Re: coalesce in plpgsql, and other style questions

From: Daniel Staal <DStaal(at)usa(dot)net>
To: <pgsql-novice(at)postgresql(dot)org>
Subject: Re: coalesce in plpgsql, and other style questions
Date: 2012-06-13 13:52:03
Message-ID: 0a0291c5528621c342d1559cd6ea34f1@mail.magehandbook.com
Views: Raw Message | Whole Thread | Download mbox | Resend email
Thread:
Lists: pgsql-novice

On 2012-06-12 20:42, Ross Boylan wrote:
> Thanks for your responses. Some followup below.
> On Tue, 2012-06-12 at 16:30 -0700, Jeff Davis wrote:
>> On Tue, 2012-06-12 at 10:46 -0700, Ross Boylan wrote:
>> > I just wrote my first pl/pgsql function, and would appreciate any
>> > comments people have on it. I'll be writing a bunch of similar
>> > functions, with semantics "give me the id of the object if exists,
>> > otherwise create it and give me the id."
>> >
>> > My solution seems excessively procedural to me.
>>
>> I think what you're trying to do is procedural, and that's not
>> necessarily bad. You are trying to get an existing ID if available,
>> or
>> assign a new ID if not; and I assume you are doing so to save the
>> space
>> associated with storing the full names (essentially like dictionary
>> encoding).
>>
>> > I thought I could get
>> > the right semantics with something like
>> > select coalesce((select id from mytable where name='foo'),
>> > (insert into mytable ('name') values('foo') returning id))
>> > but I could not get that to work in plgsql.
>>
>> In pl/pgsql, you can't just use SELECT, you have to use something
>> like
>> SELECT INTO the_id ... or use PERFORM.
>>
>> Also, you have a potential race condition there, because someone
>> might
>> insert "foo" into mytable after the select (first arg to coalesce)
>> and
>> before the insert (second arg to coalesce).
> Practically, it's just me so there shouldn't be any risk. But I'd
> like
> to understand the general issue. I thought transaction would take
> care
> of this, so that within a transaction the state of the database does
> not
> change from actions in other sessions. Then if I commit and have
> conflict, the commit fails.
>
> I guess the sequence I'm using for did assures that did is unique
> across
> all transactions, and so the 2 transactions would not be in conflict,
> since they have different primary keys.
>
> As you said later, a unique constraint on one/some of the other
> fields
> will at least prevent bogus records that are "the same" from my point
> of
> view. I was a bit on the fence about making it unique, since I
> thought
> I might have different hosts that shared the same name. But those
> scenarios are unlikely, and I really don't want to deal with it if it
> does happen.
>
> But is my whole model of how transactions are operating off? I'm
> basically generalizing from Gemstone, an object database.

A transaction means you see a consistent view of the data in the
database - that view is consistent and valid through the life of the
transaction, but no other transaction needs to see the same view. Other
transactions may be going on at the same time, and changing data as they
see fit - you will see those changes within your transaction, but only
once they've finished their transaction. Transactions do not lock
tables or rows, even at the serializable level.

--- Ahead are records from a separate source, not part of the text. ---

Within revPBE+D3(BJ), aluminum nitride is found to have a conduction-band effective mass of 0.33 m0.
Within LDA, monoclinic Mg₆O₅S in #10 (-0.75% uniaxial strain parallel to [010]) is found to have a conduction-band effective mass of 0.31 m0.
Within PBE+D3, LiLaSn2O6 in P4/mmm is found to have a conduction-band effective mass of 0.19 m0.
Within PBE, tetragonal Ge₃SSeTe in #107 is found to have a conduction-band effective mass of 0.24 m0.
Within PBEsol+D3, monoclinic AlCu₃In₂O₆ in #12 (under uniaxial strain of +4.5% in the [001] direction, other dimensions fixed) is found to have a conduction-band effective mass of 0.44 m0.
KCaPbNbO6 in F-43m was studied in PBEsol, where its conduction-band effective mass equals 0.29 m0.
Within LDA, monoclinic ordered Mg₀.₃₇₅Cd₀.₅Hg₀.₁₂₅Se in #6 is found to have a conduction-band effective mass of 0.09 m0.
Within PBE+D3(BJ), monoclinic Cl₆PbSi in #5 (-1.2% uniaxial strain parallel to [100]) is found to have a conduction-band effective mass of 1.58 m0.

Calculated properties

Compound & Space group & Case & Method & Computed E$_{LUMO}$ − E$_{HOMO}$ [eV] \\
\hline
berndtite (tin disulfide) & #164 & neutral interstitial Sn (Sn$_\text{i}$), supercell of 27 atoms & LDA & 0.000 \\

Simulation summary

MoCa7O7 (P4/nmm) was studied in r2SCAN meta-GGA, where its surface energy of the lowest termination of the easiest face equals 0.78 J/m².

phenacite-type MoLi2O4 was studied in r2SCAN meta-GGA, where its theoretical least direct gap equals 4.88 eV.

AlSiS3 (R-3) was studied in HSE06, on the structure from optB86b-vdW, of the electrons alone, at long wavelengths, where its refractive index in HSE06 equals 2.401 and its birefringence in HSE06 equals 0.467.

Within r²SCAN+rVV10, Sr2PN3 (Cmce) is found to have a mean surface energy of the equilibrium shape of 1.07 J/m², a share of the equilibrium shape on its main form of face of 37 %, a flatness of the equilibrium shape of 1.19, an elongation of the equilibrium shape of 1.1, a sphericity of the equilibrium shape of 0.87 and a formation energy of a 5 nm particle of -1.147 eV per atom.

Within r2SCAN meta-GGA, β-CuI (P-3m1) is found to have a volume of 27.7 Å³/atom. When CuI (F-43m) is measured, the volume is 27.74 Å³/atom (diffraction).

Co5KO8 (P2_1/m) (no spin) was studied in r²SCAN+U, where its theoretical least direct gap equals 1.49 eV.

π-GeS was studied in r²SCAN+rVV10, where its density equals 4.06 g/cm³, its energy above competing phases equals 36 meV/atom and its cohesive energy equals 3.83 eV/atom. In experiments on GeS (Pnma), the cohesive energy is 715 kJ/mol (heats of formation). In experiments on GeS (amorphous), the density is 3.31 g/cm³.

Within HSE06 hybrid DFT, AcBiO2Te (I4mm) is found to have a theoretical least direct gap of 1.60 eV.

What you appear to be thinking is that the transaction locks the
tables, and then tries to do a resolution of the lock at the end of the
transaction - serializable comes close to that, if everyone is modifying
the same table, but not quite. Even under serializable, you'd still be
able to insert invalid data using the 'select, then insert if not in
select' logic. (The difference is that under serializable, you couldn't
check to see if it had happened afterwards - at least not in the same
transaction.)

You need either a unique constraint - so the database checks as part of
the insert operation whether there is another of the same value - or a
table lock. A table lock would allow you to set that no one else is
allowed to modify the table until you are done with it.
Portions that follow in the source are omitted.